John Hollander in 2008, via the New York Times
“Hollander is almost wholly amphibious as a poet and critic,” says Jay Parini about John Hollander, who passed away recently. As our critics note, Hollander was a man of unique genius and success in a variety of literature’s arenas. Robert Beum describes Hollander as, “a Modernist who has come to terms with traditions. . . . A contemporary old master—an erudite humanist, profound, witty, genial, courteous.” In this spirit we celebrate the life and work of John Hollander.
Embodying the poet-critic, Hollander debuted in our pages in 1958 with two poems, followed soon after by a piece of Shakespeare criticism. He published with the Sewanee Review shortly after W. H. Auden—also contributor to our magazine—chose Hollander’s collection A Crackling of Thorns to win the Yale Series of Younger Poets Prize. Watch Robert Pinsky read Hollander's poem "Sparklers."
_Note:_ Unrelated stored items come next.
Simulation summary

Calculations on the reaction CN* → C* + N* on Si-terminated CoSi2(111) precovered with 16.1 Si per nm² (slab area 1.12 × 10⁻¹⁴ cm² per cell) with optB88-vdW//rev-vdW-DF2 (remark: not checked against measurements; the surface itself rearranges; the products may have a lower form, or attract) yield a reaction energy at infinite separation of the adsorbed species of 1.20 eV.

With r2SCAN with semicore states, we obtain for an O atom (bonded to 3 In at 2.08 to 2.26 Å) in low-density amorphous InGaZnO$_4$ (5.24 g/cm³) (non-defective cell, melt-quench realization 5) (remark: such values missed their lab check; a learned potential made the glass) a NQCC C_Q for ¹⁷O of -2.18 MHz.

Calculations on solid Mn(CO)5I (molecular crystal, space group Cmcm, 2 formula units per primitive cell) with rev-vdW-DF2 (remark: this method missed its lab check on differences between like compounds; melting and decomposition are ignored; this method overstates metal-organics' vapor pressures, on average over tenfold; this functional's sublimation energies depend on the pseudopotentials) yield a common logarithm of the equilibrium vapor pressure in Pa at -50 °C of -0.4, a common logarithm of the equilibrium vapor pressure in Pa at 0 °C of 2.5, a common logarithm of the equilibrium vapor pressure in Pa at 25 °C of 3.6, a common logarithm of the equilibrium vapor pressure in Pa at 50 °C of 4.5 and a subl. temp. (VP = 1 mmHg) of 265 K.

With r2SCAN+rVV10, we obtain for EtSH adsorbed on fluorinated monoclinic ZrO2(-111), with 18.0 F per nm² (undissociated, 0.75 molecules/nm²) (remark: the surface is metastable, as it has a lower form; a bond of the surface opens) an E$_{def}$,surf of 0.43 eV, an adsorbate distortion energy of 0.02 eV, an interaction term of the adsorption energy, with adsorbate and surface in their deformed geometries of -1.38 eV and an E$_c$^nl contribution to E$_{ads}$ of -0.31 eV.

Calculations on Na on Ca's site in CaF2 (Fm-3m) (in its lowest form at each charge) with r²SCAN (remark: the supercell may bias an open shell's anisotropy; not checked against measurements) yield a lowest principal elastic dipole moment at charge 0 (positive sign: defect expands the lattice) of -1.8 eV, an intermediate eigenvalue of the elastic dipole tensor in charge state 0 (positive for lattice expansion) of 2.9 eV and a largest principal value of the elastic dipole tensor in charge state 0 (positive for lattice expansion) of 3.3 eV.

With rev-vdW-DF2, we obtain for the band of the antisymmetric N-H stretch of NH2 bonded to Hf and Si (mixed with the N-H stretch of weakly hydrogen-bonded NH bonded to two Si; one mode per cell) at the reacting site after the step N-H* + Hf(NMe2)4 → N-Hf(NMe2)3* + HNMe2 on β-Si$_3$N$_4$(0001) with NH$_2$ and NH coverages of 6.0 and 6.0 nm⁻² (computational cell 1.5 nm² in area) (remark: such values missed their lab check in r2SCAN+rVV10; the product may have lower forms) a harmonic frequency of 3419 cm^-1.

Calculations on a cluster of 6 Ru atoms on the bare (010) surface of α-MoO$_3$ (lowest-energy geometry found, no chemical reaction with the support) with rev-vdW-DF2 (remark: the same calculation in r2SCAN+rVV10 missed its lab check) yield an average adatom–adatom binding energy per atom of the cluster, isolated-adatom reference (positive = attractive) of 0.95 eV, a formation energy per atom relative to the bulk metal of 2.02 eV, a binding energy per atom relative to free atoms (positive = bound) of 5.14 eV, an E$_{frag}$ (4 + 2 atoms, fragments adsorbed) of 0.53 eV and an E$_{frag}$ (3 + 3 atoms, fragments adsorbed) of 1.05 eV.

Calculations on Ni/Si-terminated NiSi(111) with one Ni atom 1.7 Å below the surface replaced by Sn (off-site relaxation of Sn, indices for a cell with b < a < c) with rev-vdW-DF2 (remark: this method missed its lab check on pure metals; metastable, as the impurity lies over 1 eV lower away from the site; reference state: metastable, as a structure with a displaced host atom lies over 1 eV lower) yield a segregation energy relative to the equivalent site 4.0 Å below the surface (negative if this site is favored) of -1.20 eV.

With LDA, we obtain for SrTiO$_3$ (perovskite, 4 f.u. cell, 3 Ba in place of Sr) (lowest arrangement found, (001) film at 0% biaxial strain, space group Pm, pseudocubic axes a ≤ b, single domain at 0 K and fixed strain) (remark: the same calculation in r2SCAN+rVV10 missed its lab check; functionals disagree over twofold along one direction; for one orientation of the dopants; the cell is polar, so this may be a frozen ferroelectric's response; omits the quantum motion that keeps real SrTiO3 non-polar) a smallest principal value of the zero-frequency dielectric tensor of 83.5, an intermediate principal static relative permittivity of 172 and a maximum static dielectric eigenvalue ε$_{max}$ of 184.

With r²SCAN, we obtain for an O atom (bonded to 2 In and 1 Ga; to 3 In and 1 Ga without the defect; 3.34 Å from the defect) at interstitial H (charge -1; as a hydroxyl; nearest metals Zn at 2.4 Å, In at 2.7 Å, In at 2.8 Å, Ga at 2.8 Å and Ga at 3.0 Å) in amorphous In-Ga-Zn-O (In:Ga:Zn = 1:3:2) (remark: not checked against measurements; a learned potential made the glass; it may ionize in a larger cell; metals trap two of the electrons, and in HSE06 such forms are almost never as stable as charge +1; without the cell's charged background, about 0.2 eV higher per unit of positive charge; with the core hole its sign may differ) an initial-state contribution to the O 1s binding energy shift from the average over O atoms in the defect-free film of -0.32 eV and an initial-state O 1s core-level binding energy shift relative to the same atom in the defect-free structure of -0.36 eV.

Calculations on the band of the antisymmetric Si-H stretch of SiH3 bonded to Si (one mode per cell) at the reacting site after the step Si2H6(g) → Si2H5* + H* (at two bonded surface atoms (bare Ge and bare Ge)) on otherwise hydrogen-covered silicon (110) face (computational cell 1.3 nm² in area) with rev-vdW-DF2 (remark: the product may have lower forms) yield a harmonic frequency of 2156 cm^-1.

Calculations on the reaction EtSH → SEt* + H* (by S-H scission, opening one of the surface's Si-O bonds; EtSH = ethanethiol) on methylated amorphous SiO2 (a model of SiOCH), with 2.8 Si-CH3 and 1.4 OH per nm² (1.45 nm² cell) with HSE06-D3(BJ)//r2SCAN+rVV10 (remark: not checked against measurements; one patch of a glass that a learned potential made; the slab may have a lower form) yield a reaction energy with the products still adsorbed, referenced to the separated reactants of -0.45 eV.

With ωB97X-D3(BJ), we obtain for gaseous MoO2MeCl⁺ (doublet, rearranged, cation of: chloro(methyl)dioxomolybdenum) a Hirshfeld spin on Cl of 0.03.

With r2SCAN with HSE06 band edges, we obtain for interstitial Mo in beta-Ga2O3 (C2/m) (remark: a lower state may be missing; less sure for a partly filled d or f shell; an unsure finite-size correction; the host's gap may be too narrow) a transition level ε(+6/+5) measured from the VBM of 0.99 eV, a transition level ε(+6/+5) measured down from the CBM of 3.21 eV, a transition level ε(+5/+4) measured from the VBM of 1.43 eV and a transition level ε(+5/+4) measured down from the CBM of 2.76 eV.

With r2SCAN ΔSCF, we obtain for the O atom (of those within 4 Å) whose 1s level changes most at an O vacancy holding two H (charge 0) in amorphous In-Ga-Zn-O (In:Ga:Zn = 3:1:2) (remark: not checked against measurements; a learned potential made the glass; some sites include a lasting rearrangement of the glass) an average O 1s chemical shift from the mean oxygen binding energy in the defect-free film (5 sites) of -0.30 eV, an O 1s chemical shift with respect to the average O 1s binding energy in the defect-free film, lowest of 5 sites of -0.64 eV, an O 1s core-level shift (CLS) from the mean O 1s BE of the defect-free film, maximum across 5 sites of 0.18 eV and a 1σ scatter in ΔE$_B$(O 1s) over 5 sites of 0.32 eV.

Calculations on gaseous SiH2ClI (name: chloroiodosilane) with ωB97X-D3(BJ) yield a zero-point vibrational energy of 0.544 eV, a smallest harmonic wavenumber of 137 cm^-1 and a maximum harmonic wavenumber ν̃_max of 2308 cm^-1.

With transition-state theory on ωB97M-V//r2SCAN+rVV10, we obtain for the reaction O-H* + SiMe3(OMe) → O-SiMe3* + MeOH (SiMe3(OMe) = methoxytrimethylsilane) on a-HfO$_2$ with a surface OH coverage of 6.7 per nm² (at a gas pressure of 10 Pa, in a 1.19 nm² simulation cell) (remark: r2SCAN+rVV10 missed its lab check on sticking probabilities; one patch of a glass that a learned potential made) a log₁₀ of the net reaction rate per surface site (s⁻¹) at 150 °C, side reactions ignored of -1.6, a log₁₀ of the net reaction rate per surface site (s⁻¹) at 250 °C, side reactions ignored of -1.0, a log₁₀ of the net reaction rate per surface site (s⁻¹) at 350 °C, side reactions ignored of -1.3 and a log₁₀ of the net reaction rate per surface site (s⁻¹) at 450 °C, side reactions ignored of -1.5.

With ωB97X-D3(BJ), we obtain for the product adduct in the gas-phase ligand-exchange reaction of AlH(CH$_3$)$_2$ with SiH$_2$Cl$_2$ to give AlH(CH$_3$)Cl and SiH$_2$ClCH$_3$ (in the singlet electronic state) a distance between the Al and C atoms whose bond is broken in the reaction of 3.76 Å, a Mayer bond index of the Al-C bond that the reaction cleaves of 0.00, a distance between the Si and Cl atoms whose bond is broken in the reaction of 3.53 Å, a Mayer bond index of the Si-Cl bond that the reaction cleaves of 0.04, a separation of the aluminum and chlorine atoms between which the reaction forms a bond of 2.14 Å and a MBO(Al–Cl) for the bond formed during the reaction of 1.03.

Calculations on Si$_2$H$_6$(ads) on clean Rh(111) (coverage 1.01 per nm², reacted: split into Si2H2 (on Rh) and 4 × H (on Rh), 4 Si-H bonds opened) with r2SCAN+rVV10 (remark: some Bader basins are ill defined) yield a net Bader charge on the adsorbate's original atoms of 1.50 e.

With ωB97M-V/SMD//B3LYP-D4, we obtain for aqueous germanium–germanium bond oxidation in the GeF$_3$–GeH$_3$ cluster model of Ge with peracetic acid as the oxidant (3 additional explicit water molecules, 1 M etchant, stepwise oxidation, alternative to the lowest pathway found) (remark: this method missed its lab check; ωB97M-V's barriers for Ge and SiGe are far above those from measured etch rates) a Gibbs energy of activation at 25 °C taken as the largest increase from the reactants or any preceding minimum of 82.4 kJ mol⁻¹.

With transition-state theory on CCSD(T)//PBE0-D3(BJ), we obtain for the gas-phase reaction AlEt2Cl + H2O → AlEtCl(OH) + C2H6 (remark: not checked against measurements; the reactants first form a complex; the barrier from the reactants' complex may be much higher) a lg(k′/s⁻¹) at 200 °C and 100 Pa coreactant partial pressure, pseudo-first-order of 3.1, a lg(k′/s⁻¹) at 300 °C and 100 Pa coreactant partial pressure, pseudo-first-order of 3.0 and a lg(k′/s⁻¹) at 400 °C and 100 Pa coreactant partial pressure, pseudo-first-order of 2.9.

With r²SCAN, we obtain for an In atom (bonded to 6 O; 2.49 Å from the defect) at interstitial H (charge -1; as a hydroxyl; nearest metals Zn at 2.3 Å, Zn at 2.4 Å, Zn at 2.5 Å, In at 2.5 Å and Zn at 2.7 Å) in amorphous In-Ga-Zn-O (In:Ga:Zn = 2:1:3) (remark: such values missed their lab check, which had only other elements; a learned potential made the glass; it may ionize in a larger cell; metals trap two of the electrons, and in HSE06 such forms are almost never as stable as charge +1; includes a lasting rearrangement of the glass) a C_Q(¹¹⁵In) of -154 MHz and an asymmetry parameter of the nuclear quadrupole interaction of 0.34.

With transition-state theory on optB88-vdW//r2SCAN+rVV10 (no better than guessing on published processes), we obtain for the initial uptake of HfCl4 after the inhibitor 3-hexyne (100 Pa; a full layer wherever it stays) on bare Cu(111) versus amorphous Al2O3 with 7.2 OH per nm² (precursor at 10 Pa) (remark: r2SCAN+rVV10 missed its lab check on sticking probabilities; first steps on ideal surfaces, not a film's selectivity; one patch of a glass that a learned potential made; the limits are for a further step that takes 1 s or no time; the slab has a lower form; this approach missed its lab check on selectivity; uptake on Al2O3 may be too high; uptake on Cu(111) is rough) a lower bound on log10 of the ratio of uptake rates, Cu(111) to Al$_2$O$_3$, at 150 °C of -8.1, a lower bound on log10 of the ratio of uptake rates, Cu(111) to Al$_2$O$_3$, at 250 °C of -9.6, a lower bound on log10 of the ratio of uptake rates, Cu(111) to Al$_2$O$_3$, at 350 °C of -10.6, an upper bound for the uptake rate on Cu(111) relative to that on Al$_2$O$_3$, as log10, at 150 °C of 0.0, an upper bound for the uptake rate on Cu(111) relative to that on Al$_2$O$_3$, as log10, at 250 °C of 0.0 and an upper bound for the uptake rate on Cu(111) relative to that on Al$_2$O$_3$, as log10, at 350 °C of 0.0.

With RPBE//r2SCAN+rVV10, we obtain for the reaction C6H6 → C6H5* + H* (by C-H scission) on bare Ru(0001) surface (1.01 nm² of surface per supercell) (remark: r2SCAN+rVV10 missed its lab check on barriers) an activation barrier from the adsorbed state of 0.90 eV and an apparent barrier (transition state vs. separated reactants) of 0.32 eV.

In the past fifty years, Hollander has been frequently reviewed and discussed by our critics for his poetry and criticism, and sometimes both, as with his book Rhyme’s Reason: A Guide to English Verse, a guide to poetic forms written in the very forms they describe. He published over a dozen books of poetry and many works of criticism, including a Jiggery-Pokery: A Compendium of Double Dactyls, which he wrote in collaboration with Anthony Hecht, a frequent contributor to the Sewanee Review and the third recipient of the Aiken Taylor Award in Modern American Poetry. He also edited numerous collections and even dabbled in children’s literature. Read a 1985 interview with Hollander, as well as his conversation with the Paris Review for their Art of Poetry series.
In addition to visiting the pages of the Sewanee Review, he frequented campus to teach for the Sewanee Writers’ Conference and the Sewanee School of Letters. We will miss his warm, enlivening presence and his flow of bright, thought-stirring writing.